Comparing datasets with non-overlapping amplicons

PatoUru · March 30, 2019, 9:34am

Hi all,
I’m doing a meta-analysis that includes set of data that were amplified with different set of primers (For example V1-V2, V3-V4). In qiime 1, I had analyzed them using the open reference method, but now I’m a bit lost. Added to this, instead of using OTUs clustering, I want to use the DADA2 generating ASVPreformatted text.
So far I made the following 2 steps
qiime tools import
qiime cutadapt demux-single

And here is my question, what would be the next step to generate ASV from sequences coming from different sets of data?
Should I continue with “qiime dada2 denoise-single” for each set of data and then concatenate the generated files?
Thanks for your help!!
Patricia

jwdebelius · March 30, 2019, 9:38am

Hi @PatoUru,

Your next step is to used closed-reference based clustering with vsearch against the reference database of your choice.
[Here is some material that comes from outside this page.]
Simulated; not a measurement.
{"formula": "Rb2SnF8", "space_group": "C2/m", "property": "relaxed structure and formation energy", "method": {"name": "r²SCAN", "program": "dft", "known_error": "On oxides and halides in our tests, it missed measured formation enthalpies by 0.07 eV per atom and volumes by 1% on average. Its competing phases and elements may have used any of our builds. Put on one zero, their energies agreed within 0.13 meV per atom in nine of ten, but about one magnetic run in fifty ended in another state."}, "notes": ["The values with spin–orbit coupling rest on a further run, with no atom moved. All the others leave it out.", "The hull is built from a list of measured and predicted phases of these elements, in the same method. Most of those were relaxed by a learned potential and then loosely by DFT, which in a few left the potential's cell as it was.", "A label such as F1 counts that element's sites, in the structure's order.", "The formation energy is relative to bcc Rb, grey Sn and F₂ molecules.", "Our list of phases has no other structure of this formula, so none was compared.", "The gap of a halide in r²SCAN is typically 25 to 35% too narrow, by our tests."], "values": {"formation_energy_eV_per_atom": -2.439, "energy_above_hull_meV_per_atom": 24, "cohesive_energy_eV_per_atom": 3.51, "band_gap_eV": 3.94, "gap_is_direct": true, "least_direct_gap_eV": 3.94, "density_g_per_cm3": 3.62, "volume_Å3_per_atom": 18.4, "magnetic_order": "none", "formation_energy_with_spin_orbit_eV_per_atom": -2.437, "band_gap_with_spin_orbit_eV": 3.94, "least_direct_gap_with_spin_orbit_eV": 3.94, "dimensions_of_bonding": 3, "is_polar": false, "nearest_neighbours_Å": {"F–F": 1.41, "Sn–F": 1.97, "Rb–F": 2.81}, "neighbours": {"Rb": "8 F at 2.81 to 3.39 Å [4 more F at 3.55 to 3.62 Å]", "Sn": "6 F (4 at 1.97 and 2 at 1.99 Å) [SnF₆ octahedron]", "F1": "1 Sn at 1.99 Å and 3 Rb (1 at 2.81 and 2 at 3.22 Å)", "F2": "1 F at 1.41 Å and 1 Rb at 3.39 Å", "F3": "1 Sn at 1.97 Å and 2 Rb at 2.81 and 2.91 Å"}, "shortest_distances_of_other_pairs_Å": {"Rb–Sn": 3.89}, "lowest_mixture_of_other_formulas": [{"formula": "Rb2SnF6", "space_group": "P-3m1", "share_of_atoms": 0.818, "formation_energy_eV_per_atom": -3.0, "structure_is_from": "the Materials Project"}, {"formula": "F2", "space_group": "C2/c", "share_of_atoms": 0.182, "formation_energy_eV_per_atom": -0.048, "structure_is_from": "the Materials Project"}], "energy_above_that_mixture_meV_per_atom": 24}, "structure": {"cell": {"a": 11.011, "b": 6.134, "c": 6.883, "beta": 119.48}, "sites": [["Rb", "4i", 0.2537, 0, 0.7487], ["Sn", "2a", 0, 0, 0], ["F", "4i", 0.1746, 0, 0.2933], ["F", "4i", 0.4269, 0, 0.4561], ["F", "8j", 0.0778, 0.2259, 0.8898]], "relaxed_in": "r²SCAN", "before_relaxation": {"source": "a calculated one from the Alexandria database", "space_group": "C2/m", "cell": {"a": 11.422, "b": 6.68, "c": 6.884, "beta": 122.57}, "sites": [["Rb", "4i", 0.2535, 0, 0.769], ["Sn", "2a", 0, 0, 0], ["F", "4i", 0.1789, 0, 0.3124], ["F", "4i", 0.4257, 0, 0.4538], ["F", "8j", 0.0775, 0.2106, 0.8933]]}}, "notes_on_the_results": {"notes": ["DFT reaches this structure both by itself and after a learned potential has taken the relaxation's first steps. No distortion of lower symmetry was looked for, except any that an order of spins or orbitals brings, so the crystal may be unstable against one.", "No moments survive from a start with parallel spins.", "The band gap is direct, at the zone-boundary point k = (1, 0, 0). The valence bands are as high at the zone-boundary point k = (1, 0, −0.5), to within 0.01 eV. The conduction bands are as low at a point near k = (0.52, 0, 0.02), to within 0.01 eV. Here k is in the reciprocal axes of the conventional cell."]}, "run_times": {"relaxation_and_ground_state": ["The learned potential PET-MAD, first guess at the structure, which DFT may not use (11 atoms): 11 s on 4 vCPUs (Intel Xeon).", "r²SCAN single point, 3 runs (11 atoms): from 7 s (30 k-points) to 10 s (48 k-points, spin-polarised) on 4 vCPUs (AMD EPYC), summing to 27 s.", "r²SCAN relaxation, 3 runs (11 atoms): from 7 s (30 k-points, 2 steps) to 18 s (48 k-points, 9 steps) on 4 vCPUs (AMD EPYC), summing to 40 s.", "r²SCAN relaxation (11 atoms, 200 k-points, 2 steps): 5 s on 16 vCPUs (AMD EPYC).", "r²SCAN single point with band energies (11 atoms, 48 k-points, bands at 103 k-points): 12 s on 16 vCPUs (Intel Xeon).", "r²SCAN single point with band energies (11 atoms, 48 k-points, bands at 31 k-points): 10 s on 4 vCPUs (AMD EPYC).", "r²SCAN+SOC single point with band energies (11 atoms, 30 k-points, bands at 12 k-points): 6 s on 16 vCPUs (AMD EPYC).", "Together these used 12 vCPU-minutes."]}}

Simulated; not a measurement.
{"formula": "CuC6H8O4·2H2O", "space_group": "P-1", "property": "orbital make-up of the electronic states", "method": {"name": "r²SCAN+rVV10, with Löwdin's projections of the states", "program": "our DFT code", "known_error": "In our tests on 61 crystals, our DFT code and VASP agreed within 0.05 eV on a centre and 1 point on a share nine times in ten, but another choice of orbitals often changes a share by 10 to 60% of itself, and typically moves a centre by 0.1 eV, or by 0.3 for an early metal's d and 0.7 for a metal's p."}, "notes": ["Our DFT code projects the states on free atoms' orbitals, made orthogonal by Löwdin's method, and our own script averages over energy, so counts and shares are approximate.", "A shell's centre is the mean energy of the middle 80% of its filled states, over all its element's atoms, and its marks are the means around their 10% and 90% points. Its count includes its share of the bonds, so a formally empty shell has one too.", "What a shell has below the lowest energy that is counted, as in the 2s bands of N, O and F, is left out, so its count can be short.", "Energies are from the valence-band top, and states are counted down to −12 eV. A shell may have gaps between its marks, so its centre is a mean and needn't be a level. Weight in a distant band can pull a mark far out, and the centre too.", "The shares of the highest filled and the lowest empty state are means over any states that are degenerate with them. Those within 0.3 eV can differ, since a flatter band nearby can outweigh that state.", "The rest of the states lies in shells that aren't named, such as most elements' outer s, or in no orbital, as between the atoms. Most metals' empty p shells aren't projected on, so their neighbours' counts and shares take in part of that weight.", "The remaining notes are on the crystal's structure and ground state.", "r²SCAN binds monovalent Cu in oxides too weakly against divalent Cu and the metal, by about 0.1 eV for each Cu atom in our test against measurement. So it makes Cu₂O unstable against CuO and Cu, though the real one is stable.", "Without a U, the gap in r²SCAN+rVV10 of a compound with moments on an open d shell can be several times too narrow.", "r²SCAN+rVV10 can choose the wrong magnetic order, or give one to a crystal that really has none."], "caution": "The crystal's structure or ground state is in some doubt; see the notes after the results.", "values": {"filled_shells": {"Cu 3d": {"electrons_per_atom": 9.2, "centre_eV": -1.97, "lower_mark_eV": -4.5, "upper_mark_eV": -0.7}, "H 1s": {"electrons_per_atom": 0.6, "centre_eV": -5.45, "lower_mark_eV": -9.6, "upper_mark_eV": -2.2}, "C 2p": {"electrons_per_atom": 2.7, "centre_eV": -4.8, "lower_mark_eV": -8.6, "upper_mark_eV": -2.1}, "O 2p": {"electrons_per_atom": 4.8, "centre_eV": -4.11, "lower_mark_eV": -8.2, "upper_mark_eV": -1.1}}, "shares_within_0.3_eV_of_the_valence_band_top_percent": {"O 2p": 56, "Cu 3d": 32, "C 2p": 8, "H 1s": 1, "the rest": 4}, "shares_within_0.3_eV_of_the_conduction_band_bottom_percent": {"Cu 3d": 64, "O 2p": 28, "C 2p": 2, "the rest": 5}, "shares_of_the_highest_filled_state_percent": {"O 2p": 56, "Cu 3d": 29, "C 2p": 11, "the rest": 3}, "shares_of_the_lowest_empty_state_percent": {"Cu 3d": 67, "O 2p": 25, "C 2p": 1, "H 1s": 1, "the rest": 6}, "other_spins_edge_below_the_valence_band_top_eV": 0.37, "other_spins_edge_above_the_conduction_band_bottom_eV": 3.08, "top_and_bottom_have_opposite_spins": true}, "structure": {"cell": {"a": 3.719, "b": 4.735, "c": 11.396, "alpha": 82.76, "beta": 83.28, "gamma": 85.82}, "sites": [["Cu", "1a", 0, 0, 0], ["H", "2i", 0.1258, 0.7912, 0.4415], ["H", "2i", 0.2328, 0.6719, 0.6606], ["H", "2i", 0.2209, 0.4032, 0.3063], ["H", "2i", 0.2307, 0.3931, 0.0963], ["H", "2i", 0.3274, 0.2925, 0.5225], ["H", "2i", 0.4283, 0.0955, 0.1485], ["C", "2i", -0.0468, 0.5004, 0.3326], ["C", "2i", 0.0557, 0.3843, 0.5482], ["C", "2i", 0.1505, 0.2765, 0.7662], ["O", "2i", 0.0061, 0.6923, 0.1285], ["O", "2i", 0.376, 0.0777, 0.7448], ["O", "2i", 0.3348, 0.2041, 0.0755]], "relaxed_in": "r²SCAN+rVV10", "starting_structure": "a measured one from the Crystallography Open Database"}, "ground_state": {"method": "r²SCAN+rVV10", "program": "our DFT code", "energy_above_hull_meV_per_atom": 115, "magnetic_order": "ferromagnetic", "kind_of_order_is_decided_in_this_method": false}, "notes_on_the_results": {"notes": ["The remaining notes are on the crystal's structure and ground state.", "Its volume ends 7% smaller than in the measured structure from which it began. The calculation leaves out thermal and zero-point expansion.", "The magnetic order is undecided, since the lowest states are too close to rank with confidence.", "The gap depends on the order: in r²SCAN+rVV10 and on the same k-points, another state, with opposed spins and no net moment, has a gap that is 0.20 eV wider."]}, "run_times": {"this_property": ["Our DFT code, r²SCAN+rVV10 single point with density of states (25 atoms, 126 k-points, 900-point k-mesh for the density of states, spin-polarised): 83 s on 16 vCPUs (AMD EPYC)."]}}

Because you’re dealing with non-overlapping regions, a de novo approach won’t work because the OTUs will all be different and a traditional MAFTT tree won’t cluster them together so you’ll lose in both pythogenetic and non-phylogenetic community structures because there’s not point of comparison. Closed ref clustering at 97% or 99% isn’t perfect; there are things you’ll miss, but it actually puts your samples on a level playing field and means that you can make comparisons.

Best,
Justine

PatoUru · March 31, 2019, 3:14am

Hi Justin,
I am very grateful for your quick response. I followed your suggestion, and found that for my case it would be good to use the open_reference method.
But now I have a new problem, I would like to use SILVA as a database, and in particular: silva_132_97_16S.fna

From what I was reading in the forums, the database should not be aligned, and I have to import it to be able to use it in open_reference, but when I import it, it throws me the following error

$ qiime tools import --type SampleData [Sequences] --input-path /home/patricia/Documentos/Silva_132_release/SILVA_132_QIIME_release/rep_set/rep_set_16S_only/97/silva_132_97_16S.fna --output-path / home / patricia / Data_base / silva_132_97_16S. qza

There was a problem importing /home/patricia/Documentos/Silva_132_release/SILVA_132_QIIME_release/rep_set/rep_set_16S_only/97/silva_132_97_16S.fna:
** /home/patricia/Documentos/Silva_132_release/SILVA_132_QIIME_release/rep_set/rep_set_16S_only/97/silva_132_97_16S.fna is not a (n) QIIME1DemuxFormat file**

Surely I was wrong in choosing the --type option,
What would be the correct way to import this reference database?
Many thanks

jwdebelius · March 31, 2019, 7:41am

Hi @PatoUru,

It may be better, but it’s still not the best practice because it means that your OTUs are going to be driven by region and so aren’t comparable, like I explained above.

In terms of importing your reference dataset, have you checked out the Training Classifers tutorial? I think your issue is a semantic type one, and I know the tutorials are always help me figure out what semantic types I should be using for imports.

Best,
Justine

system · May 2, 2019, 5:21am

This topic was automatically closed 31 days after the last reply. New replies are no longer allowed.